The brown line shows the normal application for numerical softwares. The numerical softwares call upon the underlying default solvers or the user selected solvers for the numerical sub-problems occurring during the simulation. The green line shows the modified application with the SolverSelector feature added to the software. Instead of calling upon default solvers, the plugin module will analyze the problem characteristics and choose the solver that executes in minimal time and also provides best convergence behavior. The machine learning algorithms are trained beforehand with sample problems executed on targeted compute platforms. Feature reduction techniques are employed to identify a set of cheap-to-compute non-redundant features in order to achieve minimal runtime overhead in solver selection. The SolverSelector API abstracts the common operations for solver classification (Feature selection, updating machine algorithms using sample problems etc.) and provides their implementation. This API is leveraged to develop the SolverSelector plugins for various numerical softwares including the NEAMS toolkit.

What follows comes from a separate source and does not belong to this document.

Computed values

At the PBEsol+DMFT level, Co$_{3}$RuMoNb [R3m] shows a maximum long-time d-shell magnetic moment in the paramagnetic phase of 0.434 μB, a max. d-shell μ$_{inst}$ of 1.832 μB and a quasi-particle mass in units of the bare band mass of 1.497.
According to PBEsol+DMFT, Mg5RhAg [P4/mmm] has a maximum long-time d-shell magnetic moment in the paramagnetic phase of 0.032 μB, a max. d-shell μ$_{inst}$ of 0.851 μB and a quasi-particle mass in units of the bare band mass of 1.013.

The SolverSelector technology is attractive to both numerical software developers and the end users of the numerical applications. It helps the numerical developers in not choosing default solvers for characteristic problems and let the software choose the optimal solver at runtime. The end users are benefited because they do not have to experiment with various solvers for their applications, nor rely on the default solvers chosen by the developers.
This technology has several value-add features for numerical softwares including:
- Software indirections that enable plug-n-play adoption into various numerical softwares.
- Low overhead in runtime solver selection.
- Machine learning models trained at customer compute facilities.
- Multiple performance objectives including execution time, reliability, accuracy, and energy efficiency.